DOCUMENT TEXT:
GSLT: Statistical Methods for NLP, Spring Term 2004

GSLT: Statistical Methods for NLP, spring term 2004

Practical Assignment 2: Statistical Machine Translation

Atelach Alemu Argaw

Kristina Nilson

1. Introduction

The purpose of this practical assignment is to construct a simple statistical machine translation system that translates individual sentences (in the form of blocks world commands) from Swedish to English, using an aligned translation corpus as training data.

2. Statistical Machine Translation

The idea of statistical machine translation is that by examining parallel data one should be able to learn how one language translates to another. Following e.g., (Brown, 1990), the translation process is viewed as a noisy channel problem, where it is assumed that a source signal is passed through a noisy channel which garbles it into a distorted target signal, and that the output of the channel depends probabilistically on the input (that is, the distortion is not random). Applied to machine translation, this means that we try to reason backwards to find the source sentence that is most likely to produce the target sentence, given the properties of the noisy channel (Manning & Schütze, 1999).

According to this method, the most probable translation T of a source sentence S can be found by maximizing the product of the string probability of T and the translation probability of S given T:

P(T | S) = P(T) P(S | T)

In order to try out this statistical translation method, we need:

1. a language model P(T), to correct the output in the target language
2. a translation model P(S|T), to ensure a correct translation
3. an algorithm for finding the optimal translation of a sentence, given all possible translations. That is, we will try to find the target sentence that maximizes the product of the language model and the translation model for each source sentence (Knight, 1997).

3. Translation of blocks world commands

For this assignment, the following resources were used:

• an English blocks world corpus (used to compute the target language model)
• a Swedish-English aligned blocks world corpus (used to compute the translation model)

For decoding (that is, for finding the most probable translation for each sentence), Pharaoh, an open source beam search decoder for phrase-based translations (Koehn, 2004) was used.

EXERCISE REQUIREMENTS:
In two sentences at most, explain why the method in the text on statistical machine translation above needs both a language model and a translation model.

MATERIAL PROVIDED:

B -0.014 5.378 5.382
B -9.018 7.218 5.418
B -5.412 7.216 5.422
B -1.838 7.201 5.382
B -7.22 9.024 5.422
B -3.614 9.022 5.418
B -5.414 10.822 5.418
N -6.314 2.736 6.289
N -8.121 4.516 6.312
N -4.507 4.517 6.313
N -9.921 6.315 6.313
N -6.316 6.317 6.315
N -2.712 6.312 6.313
N -11.704 8.121 6.291
N -8.12 8.121 6.315
N -4.512 8.12 6.315
N -9.92 9.929 6.313
N -6.316 9.924 6.315
N -8.125 11.724 6.312
B -5.219 2.002 7.016
B -0.194 7.02 7.017
B -7.231 3.644 7.225
B -3.577 3.641 7.199
B -9.02 5.416 7.221
B -5.415 5.425 7.22
B -1.836 5.38 7.199
B -10.794 7.205 7.226
B -7.217 7.22 7.222
B -3.619 7.219 7.22
B -9.013 9.021 7.22
B -5.416 9.021 7.221
B -1.838 9.035 7.226
B -7.217 10.816 7.22
B -3.612 10.824 7.221
B -5.402 12.596 7.225
N -8.182 2.768 8.128
N -9.926 4.511 8.12
N -6.318 4.519 8.121
N -11.669 6.253 8.128
N -8.12 6.317 8.12
N -4.512 6.317 8.12
N -9.919 8.118 8.121
N -6.316 8.12 8.12
N -2.713 8.123 8.121
N -8.12 9.923 8.12
N -4.512 9.924 8.12
N -11.706 9.951 8.121
N -9.926 11.73 8.123
N -6.314 11.722 8.121
N -8.146 13.509 8.121
As -13.535 8.12 8.155
B -5.422 3.642 9.031
B -7.223 5.424 9.028
B -3.615 5.42 9.026
B -9.013 7.214 9.028
B -5.417 7.221 9.024
B -1.836 7.226 9.031
B -10.796 9.015 9.031
B -7.216 9.019 9.024
B -3.619 9.027 9.028
B -9.017 10.821 9.026
B -5.409 10.817 9.029
B -7.21 12.599 9.031
N -8.127 4.522 9.931
N -9.915 6.309 9.931
N -6.317 6.317 9.926
N -8.119 8.119 9.926
N -4.513 8.121 9.925
N -9.922 9.924 9.925
N -6.315 9.923 9.926
N -11.731 11.734 9.925
N -8.12 11.726 9.925
N -9.929 13.536 9.925
N -11.689 8.11 9.959
N -13.546 9.97 9.961
B -5.416 5.418 10.827
B -7.22 7.217 10.82
B -3.614 7.22 10.827
B -9.018 9.021 10.827
B -5.412 9.024 10.82
B -10.828 10.828 10.83
B -7.216 10.822 10.827
N -8.124 6.313 11.727
N -9.923 8.12 11.732
N -6.316 8.12 11.726
N -11.732 9.924 11.73
N -8.12 9.924 11.729
N -13.536 11.733 11.732
N -9.926 11.73 11.728
N -11.731 13.536 11.729
B -5.414 7.217 12.604
B -7.218 9.023 12.604
B -10.827 12.63 12.633
N -8.147 8.119 13.51
N -9.931 9.926 13.532
N -11.73 11.724 13.532
N -13.537 13.505 13.508

A periodic cell (AsB64N63, charge +3, net moment 3 μB), relaxed in DD-RSH-CAM:
128
Lattice="-7.2194 0 7.2194 0 7.2194 7.2194 -7.2194 7.2194 0" pbc="T T T"
B -1.843 3.648 1.824
B -3.571 5.375 1.824
B -0.216 2.02 2.021
B -5.199 7.002 2.021
N -2.713 2.712 2.711
N -4.506 4.504 2.712
N -6.312 6.288 2.735
N -8.149 8.125 2.734
B -1.844 1.829 3.649
B -3.608 3.61 3.613
B -0.023 3.648 3.649
B -9.025 5.412 3.613
B -5.39 5.374 3.649
B -1.806 5.412 3.612
B -7.218 7.22 3.647
B -3.57 7.193 3.648
B -5.415 9.023 3.647
N -4.508 2.711 4.505
N -6.317 4.512 4.511
N -2.707 4.512 4.511
N -8.119 6.318 4.513
N -4.506 6.311 4.518
N -9.926 8.119 4.511
N -6.316 8.121 4.518
N -8.127 9.931 4.518
B -3.572 1.825 5.377
B -9.025 3.61 5.415
B -5.394 3.646 5.377
B -1.808 3.611 5.413
B -10.828 5.412 5.415
B -7.219 5.419 5.422
B -3.607 5.41 5.413
B -0.02 5.376 5.378
B -9.018 7.218 5.422
B -5.413 7.217 5.429
B -1.841 7.197 5.377
B -7.22 9.025 5.429
B -3.615 9.023 5.422
B -5.415 10.823 5.421
N -6.311 2.735 6.288
N -8.12 4.512 6.319
N -4.508 4.517 6.311
N -9.925 6.317 6.318
N -6.316 6.317 6.317
N -2.713 6.311 6.31
N -11.702 8.126 6.288
N -8.121 8.122 6.317
N -4.512 8.12 6.317
N -9.92 9.93 6.311
N -6.317 9.925 6.317
N -8.127 11.725 6.31
B -5.206 2.013 7.012
B -0.208 7.009 7.012
B -7.219 3.644 7.221
B -3.572 3.647 7.194
B -9.019 5.419 7.222
B -5.414 5.427 7.22
B -1.843 5.375 7.194
B -10.793 7.218 7.221
B -7.217 7.221 7.224
B -3.622 7.217 7.22
B -9.011 9.024 7.22
B -5.417 9.02 7.223
B -1.84 9.023 7.221
B -7.22 10.816 7.219
B -3.614 10.823 7.222
B -5.415 12.597 7.221
N -8.148 2.733 8.128
N -9.926 4.511 8.124
N -6.317 4.517 8.121
N -11.704 6.289 8.128
N -8.121 6.316 8.122
N -4.512 6.317 8.12
As -13.536 8.121 8.125
N -9.922 8.121 8.121
N -6.316 8.121 8.121
N -2.712 8.121 8.121
N -8.12 9.925 8.12
N -4.513 9.925 8.122
N -11.701 9.956 8.118
N -9.927 11.73 8.126
N -6.317 11.724 8.121
N -8.152 13.505 8.118
B -5.415 3.647 9.025
B -7.219 5.427 9.026
B -3.616 5.421 9.027
B -9.011 7.218 9.026
B -5.418 7.221 9.023
B -1.843 7.219 9.025
B -10.791 9.023 9.025
B -7.217 9.02 9.023
B -3.623 9.024 9.026
B -9.017 10.822 9.027
B -5.413 10.814 9.027
B -7.218 12.595 9.025
N -8.126 4.518 9.93
N -9.92 6.311 9.93
N -6.318 6.317 9.926
N -8.121 8.12 9.926
N -4.513 8.122 9.925
N -9.924 9.924 9.925
N -6.316 9.925 9.925
N -11.733 11.732 9.924
N -8.119 11.729 9.925
N -9.928 13.537 9.925
N -11.704 8.117 9.953
N -13.541 9.953 9.953
B -5.414 5.419 10.825
B -7.22 7.218 10.818
B -3.615 7.218 10.824
B -9.018 9.024 10.825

TASK ANSWER:
The language model P(T) is needed to correct the output in the target language. The translation model P(S|T) is needed to ensure a correct translation.